Thread (45 messages) 45 messages, 4 authors, 2025-08-07

Re: [PATCH 03/10] fsopen.2: document 'new' mount api

From: Alejandro Colomar <alx@kernel.org>
Date: 2025-08-05 17:12:25

Hi Aleksa,

On Wed, Aug 06, 2025 at 02:25:48AM +1000, Aleksa Sarai wrote:
quoted hunk ↗ jump to hunk
This is loosely based on the original documentation written by David
Howells and later maintained by Christian Brauner, but has been
rewritten to be more from a user perspective (as well as fixing a few
critical mistakes).

Co-developed-by: David Howells <dhowells@redhat.com>
Co-developed-by: Christian Brauner <brauner@kernel.org>
Signed-off-by: Aleksa Sarai <redacted>
---
 man/man2/fsopen.2 | 275 ++++++++++++++++++++++++++++++++++++++++++++++++++++++
 1 file changed, 275 insertions(+)
diff --git a/man/man2/fsopen.2 b/man/man2/fsopen.2
new file mode 100644
index 000000000000..43a1709ec5b4
--- /dev/null
+++ b/man/man2/fsopen.2
@@ -0,0 +1,275 @@
+.\" Copyright, the authors of the Linux man-pages project
+.\"
+.\" SPDX-License-Identifier: Linux-man-pages-copyleft
+.\"
+.TH fsopen 2 (date) "Linux man-pages (unreleased)"
+.SH NAME
+fsopen \- create a new filesystem context
+.SH LIBRARY
+Standard C library
+.RI ( libc ,\~ \-lc )

[Assignment]:
Using the fsopen.2 patch thread, give brief answers to the following:
(a) How many messages and how many authors does the thread have?
(b) Who wrote the original documentation on which the patch is loosely based, and who maintained it later?
(c) What SPDX license identifier appears in the new file?

[Given entries]:
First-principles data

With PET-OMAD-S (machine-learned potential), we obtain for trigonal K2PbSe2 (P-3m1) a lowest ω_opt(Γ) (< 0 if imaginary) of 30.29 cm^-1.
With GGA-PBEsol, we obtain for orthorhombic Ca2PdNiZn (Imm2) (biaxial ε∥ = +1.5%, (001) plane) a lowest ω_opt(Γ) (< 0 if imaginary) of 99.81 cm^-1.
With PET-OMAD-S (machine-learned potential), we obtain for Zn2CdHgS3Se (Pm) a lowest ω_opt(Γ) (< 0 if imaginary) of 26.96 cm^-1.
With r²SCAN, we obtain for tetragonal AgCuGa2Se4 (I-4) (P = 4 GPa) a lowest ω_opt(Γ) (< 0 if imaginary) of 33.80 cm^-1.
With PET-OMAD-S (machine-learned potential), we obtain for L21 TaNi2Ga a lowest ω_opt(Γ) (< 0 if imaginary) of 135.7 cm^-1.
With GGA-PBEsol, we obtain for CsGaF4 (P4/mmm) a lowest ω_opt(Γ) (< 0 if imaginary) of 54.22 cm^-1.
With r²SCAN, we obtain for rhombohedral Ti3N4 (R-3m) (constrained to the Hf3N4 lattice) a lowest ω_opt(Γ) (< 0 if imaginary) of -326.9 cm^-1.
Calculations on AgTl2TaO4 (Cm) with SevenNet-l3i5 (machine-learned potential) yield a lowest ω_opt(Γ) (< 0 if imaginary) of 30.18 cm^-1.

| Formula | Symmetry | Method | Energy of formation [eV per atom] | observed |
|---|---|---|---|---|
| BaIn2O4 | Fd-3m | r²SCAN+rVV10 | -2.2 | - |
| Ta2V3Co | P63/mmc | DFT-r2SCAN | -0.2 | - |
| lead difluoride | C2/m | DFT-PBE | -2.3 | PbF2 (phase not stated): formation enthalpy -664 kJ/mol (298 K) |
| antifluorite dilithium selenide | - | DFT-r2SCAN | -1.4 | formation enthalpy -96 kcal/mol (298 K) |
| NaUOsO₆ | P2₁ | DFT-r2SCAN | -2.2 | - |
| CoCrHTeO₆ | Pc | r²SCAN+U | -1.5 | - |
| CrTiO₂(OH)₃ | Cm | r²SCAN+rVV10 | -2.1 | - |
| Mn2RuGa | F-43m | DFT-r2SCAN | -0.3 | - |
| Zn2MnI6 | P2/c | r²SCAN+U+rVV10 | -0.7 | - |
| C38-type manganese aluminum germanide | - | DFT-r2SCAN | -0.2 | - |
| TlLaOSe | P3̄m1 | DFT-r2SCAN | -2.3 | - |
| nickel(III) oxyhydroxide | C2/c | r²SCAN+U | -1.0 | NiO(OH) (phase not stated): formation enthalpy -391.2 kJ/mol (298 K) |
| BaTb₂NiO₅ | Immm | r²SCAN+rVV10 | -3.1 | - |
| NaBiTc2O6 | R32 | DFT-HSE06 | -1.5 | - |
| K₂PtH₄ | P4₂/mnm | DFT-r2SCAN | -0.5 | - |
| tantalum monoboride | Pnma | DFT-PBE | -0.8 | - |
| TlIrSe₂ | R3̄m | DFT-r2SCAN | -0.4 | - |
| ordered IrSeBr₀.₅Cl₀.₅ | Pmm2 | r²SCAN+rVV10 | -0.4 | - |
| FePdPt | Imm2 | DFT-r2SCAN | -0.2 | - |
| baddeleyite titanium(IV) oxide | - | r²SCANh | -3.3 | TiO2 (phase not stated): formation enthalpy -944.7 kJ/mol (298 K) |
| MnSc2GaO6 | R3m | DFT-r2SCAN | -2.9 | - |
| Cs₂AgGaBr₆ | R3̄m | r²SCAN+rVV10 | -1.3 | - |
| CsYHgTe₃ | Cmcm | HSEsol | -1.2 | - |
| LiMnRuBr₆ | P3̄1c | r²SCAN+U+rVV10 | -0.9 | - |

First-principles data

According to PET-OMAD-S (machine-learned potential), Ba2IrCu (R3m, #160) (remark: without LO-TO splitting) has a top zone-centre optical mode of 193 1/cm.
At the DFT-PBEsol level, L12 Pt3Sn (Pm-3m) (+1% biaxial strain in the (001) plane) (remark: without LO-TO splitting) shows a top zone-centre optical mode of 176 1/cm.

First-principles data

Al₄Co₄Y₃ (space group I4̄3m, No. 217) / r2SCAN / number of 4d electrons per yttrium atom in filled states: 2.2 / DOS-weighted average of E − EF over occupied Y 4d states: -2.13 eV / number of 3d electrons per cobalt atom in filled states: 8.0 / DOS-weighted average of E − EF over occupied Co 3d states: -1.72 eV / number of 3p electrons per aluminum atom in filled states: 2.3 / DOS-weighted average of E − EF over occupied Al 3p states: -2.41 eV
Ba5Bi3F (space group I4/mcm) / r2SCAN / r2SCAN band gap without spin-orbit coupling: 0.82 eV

[Solution to this problem]:
(a) 45 messages and 4 authors.
(b) David Howells wrote it, and Christian Brauner later maintained it.
(c) Linux-man-pages-copyleft